"If I had the chance to make the decisions, every man could walk this earth on equal conditions..."
On September 9, 1971, inmates of the Attica Corrections Facility in New York State rose up in response to the death of George Jackson, the famous Black Panther radical who had recently been fatally shot by correction officers while trying to escape from San Quentin. The prisoners of Attica demanded better living conditions - one shower a week and one roll of toilet paper a month anyone? - in their overcrowded jail, where all the wardens were white and the majority of the inmates either black or Puerto Rican.
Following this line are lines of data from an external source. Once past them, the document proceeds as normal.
Relaxed structures: Cs2KInF4

In Cs2KInF4, every F atom was replaced by H or Cl. Each began in the structure of Cs2KInF4, and the atoms and the lattice relaxed within its symmetry.

Cs2KInF4 (Cm), relaxed in WC (SIESTA):
{"group": "Cm", "cell": {"a": 8.095, "b": 8.318, "c": 5.688, "beta": 90.36}, "sites": [["Cs", "4b", 0.0813, 0.2558, 0.8325], ["F", "2a", 0.3217, 0, 0.9393], ["F", "2a", 0.3374, 0.5, 0.8343], ["F", "4b", 0.1289, 0.1879, 0.3317], ["In", "2a", 0.3346, 0, 0.337], ["K", "2a", 0.3572, 0.5, 0.3323]]}

Cs2KInH4 (Cm), unstable to distortion according to a learned potential, relaxed in PBEsol (GPAW):
{"group": "Cm", "cell": {"a": 8.727, "b": 8.355, "c": 5.523, "beta": 90.24}, "sites": [["Cs", "4b", 0.4425, 0.2526, 0.1725], ["H", "2a", 0.1894, 0.5, 0.0398], ["H", "2a", 0.1919, 0, 0.1653], ["H", "4b", 0.2969, 0.3337, 0.6559], ["In", "2a", 0.1523, 0.5, 0.7003], ["K", "2a", 0.2161, 0, 0.6664]]}

Cs2KInH4 (Cm), unstable to distortion according to a learned potential, relaxed in HSE06 (VASP):
{"group": "Cm", "cell": {"a": 9.008, "b": 8.548, "c": 5.629, "beta": 90.61}, "sites": [["Cs", "4b", 0.0567, 0.2465, 0.8264], ["H", "2a", 0.3069, 0, 0.9622], ["H", "2a", 0.3071, 0.5, 0.8347], ["H", "4b", 0.2105, 0.1647, 0.3465], ["In", "2a", 0.3483, 0, 0.2952], ["K", "2a", 0.2745, 0.5, 0.3335]]}

Cs2KInH4 (Cm), unstable to distortion according to a learned potential, relaxed in WC (SIESTA):
{"group": "Cm", "cell": {"a": 8.641, "b": 8.426, "c": 5.53, "beta": 90.22}, "sites": [["Cs", "4b", 0.0571, 0.2482, 0.8275], ["H", "2a", 0.3082, 0.5, 0.8344], ["H", "2a", 0.3099, 0, 0.9581], ["H", "4b", 0.2006, 0.1666, 0.3443], ["In", "2a", 0.3497, 0, 0.3019], ["K", "2a", 0.2882, 0.5, 0.3334]]}

Cs2KInCl4 (Cm), relaxed in PBEsol (GPAW):
{"group": "Cm", "cell": {"a": 9.362, "b": 9.449, "c": 6.618, "beta": 93.45}, "sites": [["Cl", "2a", 0.3271, 0, 0.9411], ["Cl", "2a", 0.3355, 0.5, 0.8242], ["Cl", "4b", 0.1301, 0.2128, 0.3338], ["Cs", "4b", 0.0778, 0.2571, 0.8287], ["In", "2a", 0.3398, 0, 0.3548], ["K", "2a", 0.3532, 0.5, 0.3262]]}

Cs2KInCl4 (Cm), relaxed in HSE06 (VASP):
{"group": "Cm", "cell": {"a": 9.62, "b": 9.658, "c": 6.783, "beta": 91.96}, "sites": [["Cl", "2a", 0.1634, 0, 0.1749], ["Cl", "2a", 0.1696, 0.5, 0.0619], ["Cl", "4b", 0.3742, 0.2886, 0.6662], ["Cs", "4b", 0.4182, 0.2453, 0.168], ["In", "2a", 0.1661, 0.5, 0.6524], ["K", "2a", 0.1446, 0, 0.671]]}

Cs2KInCl4 (Cm), relaxed in WC (SIESTA):
{"group": "Cm", "cell": {"a": 9.401, "b": 9.409, "c": 6.646, "beta": 91.53}, "sites": [["Cl", "2a", 0.1622, 0, 0.1738], ["Cl", "2a", 0.169, 0.5, 0.0722], ["Cl", "4b", 0.3765, 0.2805, 0.6652], ["Cs", "4b", 0.4166, 0.2459, 0.1664], ["In", "2a", 0.1623, 0.5, 0.6498], ["K", "2a", 0.1488, 0, 0.6697]]}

After four days of negotiations, state police took back control of Attica prison under order of then Governor Nelson Rockefeller, which resulted in the deaths of nine hostages and twenty-eight inmates. The New York State Special Commission on Attica would later state that ´with the exception of Indian massacres in the late 19th century, the state police assault which ended the four-day prison uprising was the bloodiest one-day encounter between Americans since the Civil War´.
In outraged response, free jazz giant Archie Shepp wrote the steaming Attica Blues, which remains an amazing piece of music long after the smoke of the prison riot has lifted. Do check this one out even if you´re not really into jazz or the avant-garde, as Attica Blues has more in common with the hard-hitting funk and soul of Sly & The Family Stone or Funkadelic than one would expect from a jazz cat.